Finding My Voice Creative Writing and The Burden of Language

‘My fear of writing in pidgin English stemmed majorly from an anxiety that foreign readers might not understand my work,’ the author writes. ‘But everything changed after I read Vagabonds!. I now know that I have a responsibility to write in my most authentic voice.’

When I first started writing, I avoided allowing my indigenous language, Yoruba, to ‘interfere’ in my work. I struggled through the process of explaining in English what I could easily have expressed in Yoruba. If I had to use a word like garri, I would spend the next few sentences explaining that garri is a food product extracted from cassava and either eaten plain with cold water or prepared with hot water to make eba. I would then also launch into a long-winded explanation of what eba was.
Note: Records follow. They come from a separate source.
| Compound | Space group | Case | Theory | Remark | Result |
|---|---|---|---|---|---|
| YNi4Al2 | Pnma | - | ML-DFT (LDA) | - | incompressibility 153 GPa |
| Cr3 O12 Rh2 | P2<sub>1</sub>/c | - | ML-DFT-r2SCAN | - | r2SCAN high-frequency relative permittivity 8.6 |
| Sm on c-BN(001) | - | - | ML-DFT-r2SCAN | - | interface energy 1.49 J/m^2 |
| CrB3O6 | P63/mmc | - | ML-r²SCAN+rVV10 | - | enthalpy of formation -2.44 eV atom⁻¹ |
| Ga1 Sn1 Y8(116) surface | I4/mmm | - | ML-DFT-r2SCAN | - | surface energy γ 1.02 J/m^2 |
| Rb2Ca(SeO3)2 | R-3m | - | ML-DFT-r2SCAN | without LO-TO splitting | top zone-centre optical mode 824 cm-1 |
| Ge7 Rh5 | I4mm | Ge<sub>i</sub> migration, path: the easiest | ML-r²SCAN on a learned potential's paths | - | diffusion energy barrier 0.33 eV |
| I4/mmm Bi2O2Se(103) on Fd-3m ZnAl2O4(110) | - | - | ML-r²SCAN+rVV10 with HSE06 band edges | - | valence band offset (film relative to the substrate) 1.90 eV |
| Ba<sub>3</sub>V<sub>2</sub>O<sub>8</sub>(01-12) (R-3m)/ZnGa<sub>2</sub>O<sub>4</sub>(100) (Fd-3m) interface | - | - | ML-r²SCAN+rVV10 with HSE06 band edges | - | valence band offset (film relative to the substrate) 0.53 eV |
| amorphous B<sub>0.7</sub>Ga<sub>0.3</sub>O<sub>1.5</sub> on GaSb | - | - | ML-r²SCAN with hybrid band edges | a learned potential made the glass; this method failed a lab check | conduction band offset (insulator relative to the semiconductor) 2.52 eV |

This tendency to over explain was influenced by the kinds of books I read growing up. Until I started reading books by African authors, there were things I mixed-up, such as using ‘high school’ when I really meant ‘secondary school’ in my writing. In some books I read, high school students didn’t wear uniforms and left the class immediately after the bell rang. In Nigeria, secondary school students wear uniforms and do not leave class unless the teacher does. I would also contest the usage of certain words, such as when I argued with my brother that his use of the word ‘flushing’ was wrong because ‘Flushing’ is a place in New York. At the time, I was reading Bharati Mukherjee’s Jasmine.